He says it slowly and carefully to drive the point home.
“I know how to do this, and my only Achilles heel is resources right now,” Kenney says. “We don’t have the resources to be the regulator that people expect us to be.”
His department is trying out new technology that can do the work of several on-the-ground inspectors. He talks of working with Sceye to deploy High-Altitude Platform Stations (aka automated blimps) to monitor methane and other leaks in the state’s oil and gas fields in unprecedented detail and in real time. He also says NMED recently tested a car outfitted with a sniffer that can immediately detect methane and other VOCs in the surrounding air.
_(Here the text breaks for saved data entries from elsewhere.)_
ML-r2SCAN with hybrid band edges predicts that an amorphous B₀.₆Si₀.₄O₁.₀₃N₀.₄₄/MoS₂ monolayer gate stack (remark: a learned potential made the glass; this method failed a lab check) has a ΔEc (barrier for electrons) of 3.10 eV.
ML-r2SCAN with hybrid band edges gives an amorphous BN₀.₂₇O₁.₀₉/MoS₂ monolayer gate stack (remark: a learned potential made the glass; this method failed a lab check) a ΔEc (barrier for electrons) of 3.33 eV.
ML-r2SCAN with hybrid band edges predicts that an amorphous Y₀.₆B₀.₄O₁.₂₉N₀.₁₄/GaSb gate stack (remark: a learned potential made the glass; this method failed a lab check) has a ΔEc (barrier for electrons) of 2.57 eV.
ML-r2SCAN with hybrid band edges gives an amorphous HfGeO₄/Si gate stack (remark: a learned potential made the glass; this method failed a lab check) a ΔEc (barrier for electrons) of 1.07 eV.
ML-r2SCAN with hybrid band edges gives an amorphous Ta₀.₈Y₀.₂O₂.₃/Si gate stack (remark: a learned potential made the glass; this method failed a lab check) a ΔEc (barrier for electrons) of 0.79 eV.
ML-r2SCAN with hybrid band edges gives an amorphous Al₀.₇Hf₀.₃O₁.₂N₀.₃/InGaAs₂ gate stack (remark: a learned potential made the glass; this method failed a lab check) a ΔEc (barrier for electrons) of 2.74 eV.
ML-r2SCAN with hybrid band edges predicts that an amorphous Ga₀.₈Si₀.₂O₁.₁₆N₀.₂₉/3C-SiC gate stack (remark: a learned potential made the glass; this method failed a lab check) has a ΔEc (barrier for electrons) of 0.44 eV.
ML-r2SCAN with hybrid band edges gives an amorphous Sc₀.₆La₀.₄O₁.₅/SiGe gate stack (remark: a learned potential made the glass; this method failed a lab check) a ΔEc (barrier for electrons) of 2.20 eV.
ML-r2SCAN with hybrid band edges gives an amorphous Hf₀.₈Zn₀.₂O₁.₈/GaN gate stack (remark: a learned potential made the glass; this method failed a lab check) a ΔEc (barrier for electrons) of 1.67 eV.
ML-r2SCAN with hybrid band edges predicts that an amorphous Nb₀.₉Zr₀.₁O₂.₄₅/GaN gate stack (remark: a learned potential made the glass; this method failed a lab check) has a ΔEc (barrier for electrons) of 0.80 eV.
ML-r2SCAN with hybrid band edges predicts that an amorphous Hf₀.₇Nb₀.₃O₂.₁₅/MoSe₂ monolayer gate stack (remark: a learned potential made the glass; this method failed a lab check) has a ΔEc (barrier for electrons) of 0.90 eV.
ML-r2SCAN with hybrid band edges gives an amorphous Sn₀.₃Hf₀.₇O₂/GaN gate stack (remark: a learned potential made the glass; this method failed a lab check) a ΔEc (barrier for electrons) of 0.61 eV.
ML-r2SCAN with hybrid band edges gives an amorphous Ta₀.₇B₀.₃O₁.₅/4H-SiC gate stack (remark: a learned potential made the glass; this method failed a lab check) a ΔEc (barrier for electrons) of 0.40 eV.
ML-r2SCAN with hybrid band edges predicts that an amorphous Hf₀.₅Ti₀.₅O₁.₂₂N₀.₅₂/4H-SiC gate stack (remark: a learned potential made the glass; this method failed a lab check) has a ΔEc (barrier for electrons) of -0.59 eV.
ML-r2SCAN with hybrid band edges predicts that an amorphous Al₀.₉Mg₀.₁O₁.₄₅/InGaAs₂ gate stack (remark: a learned potential made the glass; this method failed a lab check) has a ΔEc (barrier for electrons) of 2.99 eV.
ML-r2SCAN with hybrid band edges predicts that an amorphous Pr₀.₈Be₀.₂O₀.₈₅N₀.₃₇/MoS₂ monolayer gate stack (remark: a learned potential made the glass; this method failed a lab check; 4f levels left out) has a ΔEc (barrier for electrons) of 2.37 eV.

ML estimates for real and hypothetical materials.

Zr3Mn deposited on Al2O3 by ML-r²SCAN (remark: a learned potential made the glass; this method failed a lab check) -> effective work function 3.65 eV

A fitted model's guesses for real and hypothetical materials (not first-principles results):

When a trigonal Sc2C (0001)/cubic HfW2 (110) stack is calculated with ML-r2SCAN+rVV10 (remark: this method failed a lab check), the work of separation (WoS) is 3.4 J/m^2.
We ran ML-PBEsol on Sr3LaO4 [P4/nmm] and found that its compression modulus is 102 GPa.
When monoclinic Li6Mn2N2OS [Pc] is calculated with ML-r2SCAN, the compression modulus is 64 GPa.
When the (3 1 0) surface plane of cubic GaPa [Pm-3m] is calculated with ML-RPBE, the E_ads of OH (RPBE) is -1.5 eV.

But the systems aren’t deployed yet.
“I am very clear about my role on enforcement, and it’s shaped by 20-plus years of working these cases,” Kenney says.
“I am not just making shit up,” he says, tapping the table. “I have a plan.”
Part of that plan is continuing to work with the EPA — and continuing to press for enforcement. The agency conducted another round of monitoring flights earlier this year. Details of those flights are not yet available, even to Kenney. Again, he suggests asking the EPA.
The EPA didn’t respond to questions about the 2022 flight program — nor to questions about the pace of prosecutions, why so few companies were singled out for violation letters or why companies weren’t fined for violating the Clean Air Act, one of the agency’s signature duties. Since the federal overflight program began, New Mexico has implemented tougher oil and gas emission regulations, but without a parallel increase in enforcement staffing. It’s not clear if additional federal monitoring will effectively fill the gap.
In late April, the EPA did send out its first two violation letters from the 2020 flights. One went to Murchison Oil and Gas for a pair of leaking wells. The other went to Occidental Petroleum, which received a notice in 2019 for a leaking valve on a tank battery. In 2020, the new letter reveals, the EPA found leaks at nine Occidental sites, including multiple leaks at the same tank battery. To date, the EPA has not issued any fines to Occidental for those emissions.